▶ [TASK GOAL] List each line of the data that holds the string "orthorhombic".

▶ [SUPPLIED INFORMATION]
###
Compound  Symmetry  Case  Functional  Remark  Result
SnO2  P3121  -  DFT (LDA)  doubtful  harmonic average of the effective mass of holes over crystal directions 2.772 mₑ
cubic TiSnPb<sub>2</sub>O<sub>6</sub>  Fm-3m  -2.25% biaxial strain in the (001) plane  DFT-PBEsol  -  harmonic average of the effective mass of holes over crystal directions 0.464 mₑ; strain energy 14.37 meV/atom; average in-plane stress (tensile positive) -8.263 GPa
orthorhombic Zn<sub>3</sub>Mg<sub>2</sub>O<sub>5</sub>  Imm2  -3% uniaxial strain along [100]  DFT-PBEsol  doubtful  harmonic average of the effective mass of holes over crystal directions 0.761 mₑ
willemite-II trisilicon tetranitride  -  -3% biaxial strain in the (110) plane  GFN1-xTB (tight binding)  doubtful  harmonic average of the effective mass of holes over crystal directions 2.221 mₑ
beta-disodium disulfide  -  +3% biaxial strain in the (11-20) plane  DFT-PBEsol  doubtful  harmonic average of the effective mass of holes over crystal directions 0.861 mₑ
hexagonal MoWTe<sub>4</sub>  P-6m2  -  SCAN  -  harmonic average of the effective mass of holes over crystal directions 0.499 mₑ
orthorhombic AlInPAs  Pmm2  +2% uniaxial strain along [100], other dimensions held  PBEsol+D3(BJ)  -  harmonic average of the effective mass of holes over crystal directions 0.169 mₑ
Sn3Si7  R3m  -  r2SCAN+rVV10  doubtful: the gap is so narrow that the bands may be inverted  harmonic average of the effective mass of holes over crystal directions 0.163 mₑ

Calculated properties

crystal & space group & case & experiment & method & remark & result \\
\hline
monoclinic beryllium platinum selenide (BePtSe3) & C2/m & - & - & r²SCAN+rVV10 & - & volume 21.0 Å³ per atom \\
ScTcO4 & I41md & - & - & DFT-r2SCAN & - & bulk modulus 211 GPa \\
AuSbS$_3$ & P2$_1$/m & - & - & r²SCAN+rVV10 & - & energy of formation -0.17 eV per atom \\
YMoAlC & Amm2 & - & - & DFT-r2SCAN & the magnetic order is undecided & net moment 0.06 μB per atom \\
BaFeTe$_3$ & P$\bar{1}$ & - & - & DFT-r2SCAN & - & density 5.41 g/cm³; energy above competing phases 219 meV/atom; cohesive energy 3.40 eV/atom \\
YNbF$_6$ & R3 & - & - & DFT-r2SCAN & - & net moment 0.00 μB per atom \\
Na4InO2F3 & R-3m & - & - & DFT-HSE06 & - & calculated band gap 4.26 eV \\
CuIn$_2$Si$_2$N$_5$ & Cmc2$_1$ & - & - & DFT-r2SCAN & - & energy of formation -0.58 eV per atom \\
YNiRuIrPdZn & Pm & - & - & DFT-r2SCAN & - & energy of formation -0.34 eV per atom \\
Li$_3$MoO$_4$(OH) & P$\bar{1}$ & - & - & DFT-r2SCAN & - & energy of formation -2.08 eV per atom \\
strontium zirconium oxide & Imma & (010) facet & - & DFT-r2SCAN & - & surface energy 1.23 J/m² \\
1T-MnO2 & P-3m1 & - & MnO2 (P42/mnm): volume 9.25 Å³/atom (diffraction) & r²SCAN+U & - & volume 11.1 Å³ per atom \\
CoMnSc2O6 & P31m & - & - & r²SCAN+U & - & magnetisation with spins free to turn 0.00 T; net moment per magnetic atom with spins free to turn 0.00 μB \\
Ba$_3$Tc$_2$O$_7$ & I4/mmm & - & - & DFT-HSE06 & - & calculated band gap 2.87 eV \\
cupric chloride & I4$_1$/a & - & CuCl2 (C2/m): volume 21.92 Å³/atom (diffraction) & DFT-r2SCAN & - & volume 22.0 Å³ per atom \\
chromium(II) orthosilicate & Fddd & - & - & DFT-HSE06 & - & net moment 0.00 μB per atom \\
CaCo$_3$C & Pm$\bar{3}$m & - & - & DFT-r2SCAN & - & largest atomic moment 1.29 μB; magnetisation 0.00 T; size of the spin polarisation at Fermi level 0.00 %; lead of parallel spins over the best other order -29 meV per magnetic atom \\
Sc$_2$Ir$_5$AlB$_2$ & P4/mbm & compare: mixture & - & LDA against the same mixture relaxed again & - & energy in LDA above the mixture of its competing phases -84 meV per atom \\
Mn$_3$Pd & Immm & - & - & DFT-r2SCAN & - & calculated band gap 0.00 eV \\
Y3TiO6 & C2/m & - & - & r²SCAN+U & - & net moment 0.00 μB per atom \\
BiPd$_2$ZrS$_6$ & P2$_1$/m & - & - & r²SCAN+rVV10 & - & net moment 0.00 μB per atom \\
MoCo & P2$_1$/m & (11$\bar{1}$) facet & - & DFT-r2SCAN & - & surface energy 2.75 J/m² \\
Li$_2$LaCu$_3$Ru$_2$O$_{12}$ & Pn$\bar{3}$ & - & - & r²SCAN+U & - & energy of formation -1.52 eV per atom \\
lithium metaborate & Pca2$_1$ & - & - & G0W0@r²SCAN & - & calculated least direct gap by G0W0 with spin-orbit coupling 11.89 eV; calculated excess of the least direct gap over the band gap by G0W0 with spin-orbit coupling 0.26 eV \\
###
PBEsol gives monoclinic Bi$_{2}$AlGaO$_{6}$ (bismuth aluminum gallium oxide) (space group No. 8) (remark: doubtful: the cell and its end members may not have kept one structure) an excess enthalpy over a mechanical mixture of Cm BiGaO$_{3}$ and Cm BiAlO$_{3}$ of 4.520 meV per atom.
###
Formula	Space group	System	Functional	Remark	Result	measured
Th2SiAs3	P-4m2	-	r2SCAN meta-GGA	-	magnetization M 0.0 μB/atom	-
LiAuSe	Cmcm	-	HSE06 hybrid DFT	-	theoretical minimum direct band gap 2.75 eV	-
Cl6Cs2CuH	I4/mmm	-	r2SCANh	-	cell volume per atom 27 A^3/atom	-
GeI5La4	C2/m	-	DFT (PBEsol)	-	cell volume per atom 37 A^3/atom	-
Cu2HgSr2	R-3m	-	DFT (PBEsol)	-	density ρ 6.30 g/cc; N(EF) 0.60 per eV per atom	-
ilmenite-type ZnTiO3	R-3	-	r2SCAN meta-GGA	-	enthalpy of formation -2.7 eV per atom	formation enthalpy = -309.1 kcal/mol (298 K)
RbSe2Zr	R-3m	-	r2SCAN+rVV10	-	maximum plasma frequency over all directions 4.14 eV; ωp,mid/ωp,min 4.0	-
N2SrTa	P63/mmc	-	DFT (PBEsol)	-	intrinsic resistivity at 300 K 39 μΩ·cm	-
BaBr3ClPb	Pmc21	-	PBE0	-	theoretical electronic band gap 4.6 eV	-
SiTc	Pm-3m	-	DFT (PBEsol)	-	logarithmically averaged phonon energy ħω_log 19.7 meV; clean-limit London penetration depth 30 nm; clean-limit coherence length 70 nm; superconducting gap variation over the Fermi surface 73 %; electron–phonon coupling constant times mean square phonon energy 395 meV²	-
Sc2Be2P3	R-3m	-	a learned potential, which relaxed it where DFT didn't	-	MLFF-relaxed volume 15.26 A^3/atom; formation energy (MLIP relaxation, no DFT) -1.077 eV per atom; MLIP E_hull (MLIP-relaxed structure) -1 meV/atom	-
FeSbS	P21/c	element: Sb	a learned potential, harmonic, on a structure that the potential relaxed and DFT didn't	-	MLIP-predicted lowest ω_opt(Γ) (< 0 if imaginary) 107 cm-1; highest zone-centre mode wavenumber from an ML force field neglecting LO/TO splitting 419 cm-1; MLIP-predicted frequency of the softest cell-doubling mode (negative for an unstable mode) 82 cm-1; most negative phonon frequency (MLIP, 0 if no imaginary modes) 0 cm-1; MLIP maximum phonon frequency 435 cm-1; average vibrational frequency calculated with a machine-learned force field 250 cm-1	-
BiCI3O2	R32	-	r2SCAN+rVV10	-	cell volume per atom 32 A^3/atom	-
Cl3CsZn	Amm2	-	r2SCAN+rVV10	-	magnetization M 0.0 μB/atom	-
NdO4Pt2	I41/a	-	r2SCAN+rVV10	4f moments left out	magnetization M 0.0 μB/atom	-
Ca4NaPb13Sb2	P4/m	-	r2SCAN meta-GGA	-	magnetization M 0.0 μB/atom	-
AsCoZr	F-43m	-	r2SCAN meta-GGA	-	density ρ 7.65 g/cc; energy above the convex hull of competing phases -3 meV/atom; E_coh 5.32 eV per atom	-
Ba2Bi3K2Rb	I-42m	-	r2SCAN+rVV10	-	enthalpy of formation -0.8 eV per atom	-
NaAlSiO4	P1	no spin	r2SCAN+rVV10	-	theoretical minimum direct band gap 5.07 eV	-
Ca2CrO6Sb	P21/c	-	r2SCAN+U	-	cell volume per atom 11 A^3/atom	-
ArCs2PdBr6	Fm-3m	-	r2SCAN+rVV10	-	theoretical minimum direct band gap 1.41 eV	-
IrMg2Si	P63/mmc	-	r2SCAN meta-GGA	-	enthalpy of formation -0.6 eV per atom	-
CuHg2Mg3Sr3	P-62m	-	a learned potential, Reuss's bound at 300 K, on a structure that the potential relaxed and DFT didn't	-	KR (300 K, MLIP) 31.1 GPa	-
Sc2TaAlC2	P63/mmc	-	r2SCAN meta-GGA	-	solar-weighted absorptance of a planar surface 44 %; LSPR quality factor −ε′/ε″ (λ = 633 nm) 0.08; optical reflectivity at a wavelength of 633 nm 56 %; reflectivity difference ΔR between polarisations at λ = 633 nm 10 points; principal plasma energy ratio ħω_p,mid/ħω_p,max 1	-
###
▶ [OUTPUT OF THE EXERCISE]
orthorhombic Zn<sub>3</sub>Mg<sub>2</sub>O<sub>5</sub>  Imm2  -3% uniaxial strain along [100]  DFT-PBEsol  doubtful  harmonic average of the effective mass of holes over crystal directions 0.761 mₑ
orthorhombic AlInPAs  Pmm2  +2% uniaxial strain along [100], other dimensions held  PBEsol+D3(BJ)  -  harmonic average of the effective mass of holes over crystal directions 0.169 mₑ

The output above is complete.